At dawn the next day the English saw that the Spanish ships were scattered, their formation broken. They pounced, sailing in among the slower Spanish ships and firing broadside after broadside until they ran out of ammunition. They finally caused significant losses to the Spanish, sinking five ships and badly damaging many more. 

By the time the English broke off the engagement, the Spanish knew that they had failed. The Dutch were still keeping their barges bottled up, so they still could not reach the army. They knew the English had only sailed off to rearm, and they did not dare try to turn their fleet around and sail back southward into the wind. Their damaged, clumsy vessels would have been picked off one by one. So they decided to keep sailing north, around the north end of Scotland, down the west coast of Ireland and so back to Spain through the Atlantic. But they encountered fierce storms off Ireland and 58 vessels were lost, along with more than 5,000 men.

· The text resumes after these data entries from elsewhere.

Computed values

r2SCAN run on Au1 Hf1 Pt1 (P4/nmm), (110) surface finished: surface energy = 1.56 J/m2
r2SCAN run on Ta1 W7 (P4/mmm) finished: formation energy = -0.06 eV/atom
r2SCAN+rVV10 run on B2 O6 Pb2 Sr1 (P-3) finished: bulk modulus = 32 GPa
r2SCAN+rVV10, harmonic run on F6 In2 Ti1 (P-3m1) (remark: relaxed again to a volume 13% smaller than its try's) finished: lowest optical phonon at Γ (negative if imaginary) by r2SCAN = -21 cm⁻¹, highest phonon at Γ without the LO shift by r2SCAN = 584 cm⁻¹, lowest phonon among the waves that double the cell (negative if imaginary) by r2SCAN = -10 cm⁻¹, most imaginary phonon (negative, or 0 if there is none) by r2SCAN = -21 cm⁻¹, top of the phonon spectrum by r2SCAN = 631 cm⁻¹
r2SCAN run on Rh4 Sn1 Zn3 (P4/mmm) finished: formation energy = -0.53 eV/atom
r2SCAN+rVV10 run on Hf1 Te4 (P4/mcc) finished: bulk modulus = 33 GPa
HSE06 run on DyAsO4 (I41/amd) (remark: 4f moments left out) finished: magnetic moment = 0.00 μB/atom
strained cells' stresses (r2SCAN+rVV10) run on Br1 Se3 Te2 (P-1) finished: longitudinal modulus, as AMSET was given it = 29 GPa
OFR2 run on Ag3 Sb1 (Pmmn) finished: volume = 18.9 Å³/atom [measured: volume = 19.03 Å³/atom (diffraction)]
r2SCAN run on Li2 Se3 Sn1 (C2/m) finished: calculated band gap = 1.02 eV
r2SCAN with the gap of HSE06, with independent particles run on Cu2 O2 Tl1 (Imma) finished: film's extinction coefficient k at 365 nm = 0.75, film's refractive index n at 365 nm = 3.42
Meep, on r2SCAN run on inverse Heusler Fe2CoAl finished: contrast of the mask's dense lines = 96.9 %, mask's difference in best focus between two pitches = 6.5 nm
r2SCAN+rVV10 run on Ge1 Li2 S4 Sn1 (I-42m) finished: volume = 20.1 Å³/atom
r2SCAN run on Al3 Fe1 Mn2 (C2/m), no spin finished: volume = 12.1 Å³/atom
r2SCAN run on Ga1 Pd3 Sc2 (P-3m1), (0001) surface finished: surface energy = 1.27 J/m2
r2SCAN, with independent particles run on FeCo6Ga5 (Cmmm) finished: film's extinction coefficient k at 365 nm = 1.90, film's refractive index n at 365 nm = 2.18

Simulation summary

| crystal | space group | system | theory | remark | result |
|---|---|---|---|---|---|
| ordered AlP0.25As0.75 | C2/m, #12 | - | GFN1-xTB (tight binding) | - | maximum phonon frequency at Γ (simulation cell) 284.8 cm⁻¹ |
| sodium barium aluminum hydride (NaBaAlH6) | F-43m, #216 | - | DFT (r2SCAN) | - | lowest Γ-point phonon frequency excluding acoustic modes (imaginary reported as negative) 90.10 cm⁻¹; relative permittivity ε_r (electronic contribution, averaged over directions) 3.636; isotropically averaged refractive index n(λ → ∞) 1.907; extraordinary minus ordinary refractive index 0.000 |
| B3N2P | I-4m2, #119 | at 9 GPa | vdW-DF3-opt1 | - | calculated band gap 1.2 eV |
| InAl3P3N | P3m1 | - | DFT (r2SCAN) | - | lowest Γ-point phonon frequency excluding acoustic modes (imaginary reported as negative) 61.38 cm⁻¹ |
| ordered AlP0.5As0.5 | Pmc2_1, #26 | ε_[100] = +0.5%, uniaxial | DFT (PBEsol) | - | calculated E_g (direct) 1.631 eV |
| TlCdAs3O6 | R3, #146 | - | DFT (r2SCAN) | doubtful | orientationally averaged effective hole mass (harmonic average) 1.221 m₀ |
| VInO4-V | - | at 3 GPa | PBEsol+DMFT | - | maximum long-time d-shell magnetic moment in the paramagnetic phase 0.000 μB; largest unscreened (instantaneous) d-shell local moment 1.454 μB |
| Lu4Se3O4 | Amm2, #38 | - | r2SCAN+D3(BJ)-ATM | - | E_form -3.1 eV/atom |
| AlGaNAs | P222_1, #17 | - | AM05 | doubtful: the average over energy may be far from the value at the Fermi level itself, and can even change the other way | near-Fermi-level density of states (DOS, window half-width ≈ 0.2 eV) 0.172 states/eV per atom |
| B5P3Sb2 | R3m | +3% biaxial strain in the (0001) plane | hybrid DFT (HSE06) | - | cell volume per atom 15 A^3/atom |
| cadmium mercury zinc selenide (Cd2HgZnSe4) | Pmm2, #25 | - | Stillinger-Weber (force field) | - | Voigt–Reuss–Hill shear modulus 27.26 GPa; isotropic Young's modulus in the Voigt–Reuss–Hill (VRH) scheme 70.39 GPa; Hill-averaged Poisson ratio 0.291; v_L (polycrystal) 3.824 km/s; aggregate shear-wave velocity V_S 2.076 km/s; θ_D from elastic constants 231.4 K |
| Si5C2Ge2Sn | R3m, #160 | - | vdW-DF3-opt1 | - | near-Fermi-level density of states (DOS, window half-width ≈ 0.2 eV) 0.269 states/eV per atom |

It was a terrible disaster for the Spanish and the real beginning of the English navy as a feared force on the world's oceans, plus it made Elizabeth I one of England's most beloved sovereigns and may have contributed to the remarkable creative confidence that marked England over the next generation.

5 comments:

Anonymous said...

Lets read something about the Counter Armada or the Drake–Norris Expedition, pls

David said...

I don't think this was the beginning of the English navy as a feared force. The Drake-Norris expedition was a disaster, and, like the Turks after Trafalgar, the Spanish had pretty much rebuilt their naval power within a few years. The defeat of the Armada was a blow to Spain's reputation, but England still did not count as quite a great power on the level of France or, indeed, Spain. More important, the English fleet's performance throughout most of the 17th century was neither terribly important nor terribly impressive. The lead was taken by the Dutch for most of that century. It was only in the 1690s, I think, that England became the dominant naval power.

David said...

Whoops, I meant the Turks after Lepanto.

John said...

Maybe the English were not really a powerful naval force in 1589, but I would argue that they believed they were, and thus they started doing things like settling North America, not fearing that the Spanish would drive them out. I think beliefs and attitudes like that are important.

David said...

@John

True enough, but how the Armada events shaped English attitudes toward themselves is rather different from the sense of "a feared force," which implies that the Dutch and others spent the 17th century tremblingly telling themselves, "We can't do X because . . . the English fleet!"

I get the impression, for example from the works of J. H. Elliott, that people like Richelieu and Olivares didn't spend that much time worrying about what the English would do. The situation was different in, say, Henry VIII's time or the early years of Elizabeth, but that was before the Armada.